On December 15, 1999, I attended a City Council hearing where the Council unanimously adopted a resolution in support of a four-part plan regarding sitings of social services. The plan is summarized as follows:
1. The Community Problem Solving Action Plan. This program is designed to help citizens in Portland and Multnomah County, neighborhood associations, providers and agencies discuss questions, issues and concerns related to existing or proposed siting of residential group homes and facilities.
2. The Neighborhood Information on Siting and Referral (NISR) Process Action Plan This plan is designed to address the issues, questions and concerns of citizens around residential group homes and facilities in neighborhoods. NISR would be a centralized, coordinated source of information, guidance, referral, and assistance to citizens, neighborhood associations, providers and agencies with inquiries about siting-related issues and concerns.
3. The Good Neighbor Certification Process Action Plan This will be a certification of the siting process used by a prospective provider, designed to verify that the process used lays the groundwork for ongoing good neighbor relations, including notification after site selection has been approved. The certification process is intended to provide guidance to neighbors and providers on what is expected during the siting process.
4. Amend Portland City Code To Include an "alternatives to incarceration/post-incarceration" Use Category. The City of Portland Bureau of Planning could develop a new land use category for "alternatives to incarceration/post-incarceration." These uses could be treated as conditional uses, and conditional use approval criteria, based on land use impacts, would need to be developed. Conditional use review provides an opportunity to allow the use when there are minimal impacts, to allow the use but impose mitigation measures to address identified concerns, or to deny the use if the concerns cannot be resolved.
These measures must now be passed as code amendments to be implemented.

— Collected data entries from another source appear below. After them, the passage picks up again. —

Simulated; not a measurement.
{"formula": "Ti2Mo", "space_group": "Pnma", "property": "relaxed structure and formation energy", "method": {"name": "r²SCAN", "program": "dft", "known_error": "On alloys and other crystals with few anions or none in our tests, it missed measured formation enthalpies by 0.05 eV per atom and volumes by 1.5% on average. Its competing phases and elements may have used any of our builds. Put on one zero, their energies agreed within 0.13 meV per atom in nine of ten, but about one magnetic run in fifty ended in another state."}, "notes": ["A learned potential took the relaxation's first steps, and DFT finished it. No distortion of lower symmetry was looked for, except any that an order of spins or orbitals brings, so the crystal may be unstable against one.", "The hull is built from a list of measured and predicted phases of these elements, in the same method. Most of those were relaxed by a learned potential and then loosely by DFT, which in a few left the potential's cell as it was.", "In our tests the cohesive energies of 22 transition metals missed by 0.4 eV per atom on average, and a compound carries its elements' errors in proportion.", "The states at the Fermi level are averaged over about 0.1 eV.", "A label such as Ti1 counts that element's sites, in the structure's order.", "The formation energy is relative to ω-Ti (lower in r²SCAN than its usual form) and bcc Mo."], "structure": {"cell": {"a": 5.46, "b": 4.473, "c": 8.047}, "sites": [["Ti", "4c", 0.0439, 0.25, 0.2226], ["Ti", "4c", 0.1715, 0.25, 0.5609], ["Mo", "4c", 0.1737, 0.25, 0.8978]], "relaxed_in": "r²SCAN", "before_relaxation": {"source": "a calculated one from the Alexandria database", "space_group": "Pnma", "cell": {"a": 5.485, "b": 4.484, "c": 8.037}, "sites": [["Ti", "4c", 0.0439, 0.25, 0.2228], ["Ti", "4c", 0.171, 0.25, 0.5616], ["Mo", "4c", 0.1731, 0.25, 0.8986]]}}, "values": {"formation_energy_eV_per_atom": -0.047, "energy_above_hull_meV_per_atom": 40, "cohesive_energy_eV_per_atom": 5.05, "band_gap_eV": 0.0, "states_at_fermi_level_per_eV_per_atom": 1.13, "unenhanced_sommerfeld_coefficient_mJ_per_K2_per_mol_of_atoms": 2.65, "density_g_per_cm3": 6.48, "volume_Å3_per_atom": 16.38, "magnetic_order": "none", "dimensions_of_bonding": 3, "is_polar": false, "nearest_neighbours_Å": {"Ti–Mo": 2.71}, "neighbours": {"Ti1": "5 Mo (3 at 2.71 and 2 at 3.06 Å) and 8 Ti at 2.77 to 3.07 Å", "Ti2": "5 Mo at 2.71 to 2.76 Å and 8 Ti at 2.81 to 3.08 Å", "Mo": "10 Ti at 2.71 to 3.06 Å and 2 Mo at 3.36 Å"}, "lowest_mixture_of_other_formulas": [{"formula": "Ti3Mo2", "space_group": "R-3m", "share_of_atoms": 0.833, "formation_energy_eV_per_atom": -0.101, "structure_is_by_analogy": true}, {"formula": "Ti", "share_of_atoms": 0.167}], "energy_above_that_mixture_meV_per_atom": 37}, "notes_on_the_results": {"notes": ["The crystal lies 40 meV per atom above another structure of this formula, one built by analogy with a form of TiTaMo, in space group C2/m. That structure has a formation energy of −0.087 eV per atom and 16.3 Å³ per atom, and is listed with 6 atoms in its primitive cell. On its own mesh of k-points, that structure's gap is zero in r²SCAN.", "No lower state came from starting with parallel or opposed spins. The first, coarse run had moments, which died in the relaxation."]}, "run_times": {"relaxation_and_ground_state": ["The learned potential PET-MAD, first guess at the structure, which DFT may not use (12 atoms): 10 s on 4 vCPUs (Intel Xeon).", "r²SCAN single point, 15 runs (12 atoms): from 19 s (180 k-points, light settings) to 67 s (180 k-points, spin-polarised, light settings) on 4 vCPUs (Intel Xeon), summing to 11 min.", "r²SCAN single point, 3 runs (12 atoms, 180 k-points, spin-polarised, light settings): 7 to 23 s each on 16 vCPUs, summing to 44 s.", "r²SCAN relaxation, 2 runs (12 atoms, 180 k-points, spin-polarised, 8 steps): 32 to 64 s each on 16 vCPUs (Intel Xeon).", "r²SCAN single point with band energies (12 atoms, 224 k-points, bands at 212 k-points): 16 s on 16 vCPUs (Intel Xeon).", "Together these used 88 vCPU-minutes."]}}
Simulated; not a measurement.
{"formula": "Sc3SnB", "space_group": "Pm-3m", "property": "phonon spectrum", "method": {"name": "harmonic phonons by finite displacements in r²SCAN", "program": "The DFT code for the forces and phonopy 4.13 for the interpolation, with our own scripts for the force constants and sums", "known_error": "In our tests on crystals that r²SCAN makes metals without moments, the entropy at 298 K was typically 2% from the measured one and at worst 13% too low (13 crystals), the highest optical frequency at Γ, without any longitudinal shift, typically 4% and at worst 14% (14), and the zone's boundary wasn't tested."}, "notes": ["The force constants are from frozen waves at 6 distinct wavevectors, on a superlattice that is at least 16 Å across.", "The electrons are smeared by 0.15 eV, which weakens any anomaly that comes from the Fermi surface.", "The sums over the modes are given whether or not the crystal survives to each temperature, and leave out anharmonicity, thermal expansion and the electrons' part.", "The k-points can move a metal's low modes far: in our tests a denser mesh raised one by half in one metal, and made a large imaginary one real in another.", "An instability that the Fermi surface causes between the calculated wavevectors could be missed, as could a weak one to a uniform strain.", "The Debye temperature is that of a Debye spectrum with the same mean frequency, and can lie far from the usual one, which rests on the sound waves.", "The dispersion's lines are in the reciprocal axes of the conventional cell, and run from Γ up to the wave that doubles the primitive cell. A point with * is interpolated, which is least sure for the lowest branches, and can make a real mode imaginary.", "The values leave out spin–orbit coupling."], "caution": "Some of these results are doubtful; see the notes after them.", "structure": {"cell": {"a": 4.647}, "sites": [["Sc", "3c", 0, 0.5, 0.5], ["Sn", "1a", 0, 0, 0], ["B", "1b", 0.5, 0.5, 0.5]], "relaxed_in": "r²SCAN", "starting_structure": "a measured one from the Crystallography Open Database"}, "values": {"has_imaginary_modes": false, "highest_frequency_cm-1": 580, "optical_frequencies_at_gamma_cm-1": [126, 126, 126, 172, 172, 172, 242, 242, 242, 485, 485, 485], "frequencies_at_zone_boundary_cm-1": {"M": [79, 99, 102, 102, 164, 164, 172, 172, 202, 246, 290, 345, 507, 562, 562], "X": [92, 92, 107, 130, 130, 162, 173, 173, 183, 231, 231, 310, 518, 518, 580], "R": [105, 105, 105, 109, 109, 109, 216, 216, 216, 297, 297, 358, 564, 564, 564]}, "dispersion_cm-1": {"(ζ, 0, 0)": {"ζ = 0": [0, 0, 0, 126, 126, 126, 172, 172, 172, 242, 242, 242, 485, 485, 485], "ζ = 1/8*": [34, 34, 57, 127, 127, 135, 170, 172, 172, 241, 241, 250, 489, 489, 505], "ζ = 1/4*": [63, 63, 90, 129, 129, 158, 166, 172, 172, 238, 238, 272, 501, 501, 545], "ζ = 3/8*": [84, 84, 104, 130, 130, 163, 172, 172, 176, 233, 233, 298, 513, 513, 572], "ζ = 1/2": [92, 92, 107, 130, 130, 162, 173, 173, 183, 231, 231, 310, 518, 518, 580]}, "(ζ, ζ, 0)": {"ζ = 0": [0, 0, 0, 126, 126, 126, 172, 172, 172, 242, 242, 242, 485, 485, 485], "ζ = 1/8*": [47, 53, 72, 128, 132, 140, 169, 172, 172, 240, 244, 255, 492, 502, 515], "ζ = 1/4": [80, 83, 100, 133, 136, 157, 165, 170, 196, 230, 256, 288, 503, 536, 559], "ζ = 3/8*": [90, 95, 104, 108, 152, 166, 167, 171, 213, 232, 278, 327, 506, 557, 569], "ζ = 1/2": [79, 99, 102, 102, 164, 164, 172, 172, 202, 246, 290, 345, 507, 562, 562]}, "(ζ, ζ, ζ)": {"ζ = 0": [0, 0, 0, 126, 126, 126, 172, 172, 172, 242, 242, 242, 485, 485, 485], "ζ = 1/8*": [60, 60, 81, 132, 132, 146, 167, 172, 172, 243, 243, 258, 505, 505, 521], "ζ = 1/4*": [91, 91, 103, 128, 128, 149, 190, 190, 191, 257, 257, 298, 538, 538, 557], "ζ = 3/8*": [102, 102, 105, 113, 113, 123, 210, 210, 212, 284, 284, 340, 558, 558, 560], "ζ = 1/2": [105, 105, 105, 109, 109, 109, 216, 216, 216, 297, 297, 358, 564, 564, 564]}}, "density_of_states": {"bin_width_cm-1": 40, "percent_of_modes": [0, 2, 21, 16, 14, 10, 8, 5, 3, 0, 0, 0, 5, 9, 6]}, "mean_frequency_cm-1": 246, "mean_frequency_by_element_cm-1": {"Sc": 203, "Sn": 100, "B": 520}, "debye_temperature_of_the_mean_frequency_K": 471, "widest_gap_cm-1": 127, "branch_groups": [{"branches": 12, "range_cm-1": [0, 358], "kinetic_energy_percent": {"Sc": 73, "Sn": 25}}, {"branches": 3, "range_cm-1": [485, 580], "kinetic_energy_percent": {"B": 93}}], "zero_point_energy_meV_per_atom": 45.7, "vibrational_free_energy_meV_per_atom": {"50 K": 45, "100 K": 43, "200 K": 28, "298 K": 4, "600 K": -109, "1000 K": -318}, "vibrational_entropy_J_per_K_mol_atoms": {"50 K": 2.2, "100 K": 8.3, "200 K": 19.3, "298 K": 27.5, "600 K": 43.5, "1000 K": 56.0}, "isochoric_heat_capacity_J_per_K_mol_atoms": {"50 K": 5.3, "100 K": 12.5, "200 K": 19.0, "298 K": 21.6, "600 K": 24.0, "1000 K": 24.6}, "isochoric_specific_heat_at_298_K_J_per_g_K": 0.409, "mean_on_site_force_constant_N_per_m": {"Sc": 126, "Sn": 73, "B": 177}, "rms_displacement_along_one_axis_at_298_K_Å": {"Sc": 0.08, "Sn": 0.083, "B": 0.07}, "rms_displacement_along_one_axis_at_0_K_Å": {"Sc": 0.046, "Sn": 0.038, "B": 0.057}}, "ground_state": {"method": "r²SCAN", "program": "dft", "energy_above_hull_meV_per_atom": 0, "magnetic_order": "none"}, "notes_on_the_results": {"notes": ["The zone's boundary is listed only where a wave doubles the cell. The softest mode there has 100% of its kinetic energy on Sc. Sc moves furthest.", "It's calculated as a metal, without LO–TO splitting, so if the real crystal has a gap, the top of each band of modes may be too low.", "The remaining notes are on the crystal's structure and ground state.", "Its volume ends 5% larger than in the measured structure from which it began, which is beyond the usual error."]}, "run_times": {"this_property": ["r²SCAN single point (5 atoms, 864 k-points): 12 s on 4 vCPUs (Intel Xeon).", "r²SCAN single point, 15 runs: from 17 s (5 atoms, 864 k-points) to 2.1 min (20 atoms, 216 k-points) on 16 vCPUs, summing to 13 min.", "phonopy, phonon spectrum and thermal properties from given force constants (5 atoms): 1 s on 4 vCPUs (AMD EPYC).", "phonopy, phonon density of states from given force constants (5 atoms): 2 s on 4 vCPUs (AMD EPYC).", "phonopy, phonon dispersion from given force constants (5 atoms): 2 s on 4 vCPUs (AMD EPYC).", "Together these used 3.5 vCPU-hours."]}}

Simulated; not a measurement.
{"formula": "MnFeRu2", "space_group": "P4/mmm", "property": "electric field gradients and quadrupole couplings", "method": {"name": "r²SCAN", "program": "dft", "known_error": "In our tests on 74 crystals, none a known magnet or with a U, 83 quadrupole couplings lay typically 10% from the measured ones, but small ones can be far off, and in four salts with nearly degenerate d orbitals Fe's Mössbauer splittings were mostly 1.6 to 3 times too large."}, "notes": ["The gradients are for atoms at rest. Vzz is the tensor's principal value of largest size. A coupling is the size of eQVzz/h, for the isotope's tabulated quadrupole moment Q (Stone, IAEA, INDC(NDS)-0833, 2021).", "The remaining notes are on the crystal's structure and ground state.", "r²SCAN puts the magnetic metals Cr, Fe and Co too low in energy beside many of their compounds, so one that has been made can seem unstable, most of all where that element is among its competing phases.", "r²SCAN can give a metal moments that are too large, or that the real one lacks, and can choose the wrong order."], "caution": "Some of these results are doubtful; see the notes after them.", "structure": {"cell": {"a": 4.197, "c": 3.003}, "sites": [["Mn", "1a", 0, 0, 0], ["Fe", "1c", 0.5, 0.5, 0], ["Ru", "2e", 0, 0.5, 0.5]], "relaxed_in": "r²SCAN", "starting_structure": "a calculated one from the Alexandria database"}, "values": {"sites": {"Mn": {"Vzz_1e21_V_per_m2": -0.08, "asymmetry": 0.65, "Vzz_axis": "at right angles to c", "isotope": "55Mn", "quadrupole_coupling_size_MHz": 0.651, "highest_NQR_line_MHz": 0.182}, "Fe": {"Vzz_1e21_V_per_m2": 1.24, "asymmetry": 0.76}, "Ru": {"Vzz_1e21_V_per_m2": 1.02, "asymmetry": 0.05, "isotope": "101Ru", "quadrupole_coupling_size_MHz": 11.4, "highest_NQR_line_MHz": 3.42}}}, "ground_state": {"method": "r²SCAN", "program": "dft", "energy_above_hull_meV_per_atom": 39, "magnetic_order": "antiferromagnetic"}, "notes_on_the_results": {"notes": ["At Mn, a coarser mesh of k-points changes the gradient by 41%.", "By Löwdin's projections, Mn's d orbitals hold 5.53 electrons, and dxy + dx²−y² − (dxz + dyz)/2 − dz² is 0.00, with z along the axis of Vzz. These counts move charge from anions to cations, so they compare only between sites with like neighbours, and to about 0.03 electron. A positive imbalance makes Vzz more positive, but uneven p orbitals, which aren't counted, often outweigh it.", "At Fe and Ru, a coarser mesh of k-points may change the gradient by up to a quarter, or by 0.04 × 10²¹ V/m² where it is small.", "The gradients are those of the magnetic state, whose order, uneven filling of the orbitals or slight distortion can give a site a gradient or an asymmetry that the structure's symmetry forbids. Where it makes a site's atoms differ, the largest is given. Vzz runs from +0.99 to +1.02 at Ru. An NQR line leaves out the hyperfine field of that order, which would split it.", "The remaining notes are on the crystal's structure and ground state.", "The crystal's relaxation moved far from the starting structure."]}, "run_times": {"this_property": ["r²SCAN single point with electric field gradients, 2 runs (16 atoms, spin-polarised): 32 s (384 k-points) and 76 s (960 k-points) on 16 vCPUs (AMD EPYC).", "r²SCAN single point (16 atoms, 1,024 k-points, spin-polarised): 95 s on 16 vCPUs (AMD EPYC).", "Together these used 54 vCPU-minutes."]}}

The County Commissioners held a hearing the next day, eliminating the Good Neighbor Certification Process. A resolution in support of the remaining provisions were unanimously passed. The Good Neighbor Certification process can still be implemented within the City.
These provisions will be helpful in the siting process, but they are intended to help existing and planned social services fit in better in the neighborhood. They are not intended to keep a social service out of any neighborhood.